Aqueous foams stabilized by n-dodecyl-β-d-maltoside, hexaethyleneglycol monododecyl ether, and their 1 : 1 mixture

Abstract

Aqueous foams stabilized by the non-ionic surfactants n-dodecyl-β-D-maltoside (β-C₁₂G₂) and hexaethyleneglycol monododecyl ether (C₁₂E₆) as well as by their 1 : 1 mixture were studied as a function of the total surfactant concentration from 0.1 to 10 cmc. Foamability and foam stability were measured with home-built winding equipment, the commercially available FoamScan, and a home-built foam conductivity apparatus (FCA), respectively.
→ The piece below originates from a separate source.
Calculations on one NO molecule in organosilicate glass (SiCOH) with CH2 as a quarter of its bridges (modelled as Si32C16O48H32) with transition-state theory on r2SCAN on r2SCAN+rVV10 geometries (remark: not checked against measurements; the glass is a bond-switching model; the search can miss sites where the gas takes an electron or reacts; uncertain by an order of magnitude or more; a real film may be far more permeable) yield a log10 of the permeability in mol/(m s Pa) (dilute gas, 25 °C, median over 5 cells) of -25.5, a log10 of the permeability in mol/(m s Pa) (dilute gas, 200 °C, median over 5 cells) of -21.6 and a log10 of the permeability in mol/(m s Pa) (dilute gas, 400 °C, median over 5 cells) of -19.6. Calculations on the reaction HF(g) → HF(surface, split or whole) on rearranged OH-terminated amorphous SiO2 after adsorption of 5.5 HF/nm² (surface unit cell of 1.45 nm²) with HSE06//r2SCAN+rVV10 (remark: not checked against measurements; a rebuilt layer, which a real surface needn't reach; one patch of a glass that a learned potential made) yield a mean reaction energy (from zero up to this coverage) of -0.74 eV and a mean reaction energy (from 4.1 per nm² up to this coverage) of -0.43 eV. With ωB97X-D3(BJ), we obtain for the oxidative addition reaction RhCl(PF3) + H2O → RhH(OH)Cl(PF3) in the gas phase an activation entropy at 298 K and 1 bar (from separated reactants, singlet path) of -154.8 J/(mol K) and a zero-point contribution to the activation enthalpy (from separated reactants, singlet path) of -0.6 kJ/mol. Calculations on the loss of one H atom from adsorbed CH2CHC(O)CCHC to the Mo(110) surface, leaving CHCHC(O)CCHC* and H* with rev-vdW-DF2 yield a C-H distance in the transition state (breaking bond) of 1.48 Å, a magnitude of the transition state's imaginary frequency (rigid slab) of 1001 cm-1, a net Bader charge on the adsorbate in the transition state of -2.95 e and a zero-point correction to the forward barrier of -0.16 eV. Calculations on an O atom (bonded to 3 Ga; 2.92 Å from the defect) at interstitial H (charge -1; as H on metal; nearest metals Ga at 1.7 Å, Ga at 1.8 Å, Ga at 2.6 Å, Ga at 3.2 Å and Ga at 3.4 Å) in glassy Ga2O3 with HSE06 on r2SCAN geometries (remark: such values missed their lab check; a learned potential made the glass; usually not the lowest form at this charge) yield a quadrupole coupling C_Q of ¹⁷O of 6.66 MHz. Calculations on the gas-phase reaction AlCl3 → AlCl2 + Cl with ωB97M-V//PBE0-D3(BJ) (remark: not checked against measurements) yield a reaction enthalpy at 298 K of 487.8 kJ/mol. With LAK on r2SCAN geometries, we obtain for an O atom (bonded to 2 In and 2 Zn; 2.93 Å from the defect) at interstitial H (charge -1; as a hydroxyl; nearest metals Zn at 2.3 Å, Zn at 2.3 Å, Zn at 2.6 Å, Zn at 2.7 Å and Zn at 2.9 Å) in a-In-Zn-O (cation ratio In:Zn = 1:5) (remark: such values missed their lab check; a learned potential made the glass; it may ionize in a larger cell; metals trap two of the electrons, and in HSE06 such forms are almost never as stable as charge +1) a quadrupole coupling C_Q of ¹⁷O of -1.74 MHz. With transition-state theory on optB88-vdW//r2SCAN+rVV10, we obtain for the reaction MoO2Br2 → MoO2Br* + Br* at a full inhibitor layer of bis(dimethylamino)dimethylsilane (bound by SiMe2(NMe2)2 → SiC4H12N* + C2H6N*; 1.1 per nm²) on bare TiN(100) (1.78 nm² cell, gas at 10 Pa) (remark: not checked against measurements; from a constrained structure, not a true saddle; the product can fall back, so it assumes a further step that takes 1 s; with estimated vibrations) a log10 of the net rate per site in s⁻¹, ignoring competing reactions (250 °C) of 2.2, a log10 of the net rate per site in s⁻¹, ignoring competing reactions (400 °C) of 2.0 and a log10 of the net rate per site in s⁻¹, ignoring competing reactions (550 °C) of 1.8. With HSE06-D3(BJ)//r2SCAN+rVV10, we obtain for the reaction [C5HF6O2]* + Mo(CO)6 → [C5HF6O2]Mo(CO)5* + CO at a full inhibitor layer of hexafluoroacetylacetone (enol) (bound by Hhfac + OH* → C5HO2F6* + H2O; 2.7 per nm²) on amorphous Al2O3 surface bearing 7.2 OH groups per nm² (1.11 nm² surface unit cell) (remark: not checked against measurements; one patch of a glass that a learned potential made; the slab has a lower form) a reaction energy (from the separated reactants to the adsorbed products) of 0.95 eV and a reaction energy (from the separated reactants to the separated products) of 1.11 eV. With CCSD(T)//ωB97X-D3(BJ), we obtain for the gas-phase dissociative electron attachment e⁻ + MoMeF4 → MoMeF3⁻ + F (remark: not checked against measurements) a thermochemical threshold energy at 0 K of 2.73 eV. With r2SCAN+rVV10//rev-vdW-DF2, we obtain for an adlayer of SiF on Si-terminated NbSi2(10-12) (1.53 nm² cell) (remark: not checked against measurements) a mean formation energy per adsorbate (0.7 per nm², against HF(g), SiH4(g) and H2(g)) of -1.92 eV, a mean formation energy per adsorbate (2.0 per nm², against HF(g), SiH4(g) and H2(g)) of -1.98 eV, a mean formation energy per adsorbate (3.9 per nm², against HF(g), SiH4(g) and H2(g)) of -1.90 eV, a mean formation energy per adsorbate (7.8 per nm², against HF(g), SiH4(g) and H2(g)) of -1.64 eV and a mean formation energy per adsorbate (9.8 per nm², against HF(g), SiH4(g) and H2(g)) of -1.48 eV. With a collision-limit estimate on ωB97M(2)//PBE0-D3(BJ), we obtain for the gas-phase reaction Pt(guan)2 → Pt(guan) + guan (guan: N,N'-diisopropyl-2-dimethylamidoguanidinato) (remark: not checked against measurements) a log10 of an upper bound on the high-pressure rate constant in s⁻¹ (200 °C) of -30.4, a log10 of an upper bound on the high-pressure rate constant in s⁻¹ (300 °C) of -21.2 and a log10 of an upper bound on the high-pressure rate constant in s⁻¹ (400 °C) of -14.7.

It was found that the foamability increases with increasing surfactant concentration for both the single and the mixed surfactant systems. On the other hand, at a fixed relative surfactant concentration (c/cmc) the foamability of β-C₁₂G₂ solutions was found to be much higher than that of C₁₂E₆ solutions, while the 1 : 1 mixture behaves like the pure C₁₂E₆. Measurements at different gas (N₂) flow rates have shown that the foamability decreases non-linearly with decreasing N₂ flow rate, which shows that foam generation and foam breakdown occur simultaneously. Regarding foam stability it was found that it also increases with increasing surfactant concentration. As was the case for the foamability, the stability of foams stabilized by β-C₁₂G₂ was much higher than that of foams stabilized by C₁₂E₆, while the foam stability of the 1 : 1 mixture was comparable to that of the pure C₁₂E₆. The foam results are discussed in the light of static surface tensions, dynamic surface tensions, and surface elasticities, which were measured for the single and the mixed surfactant systems.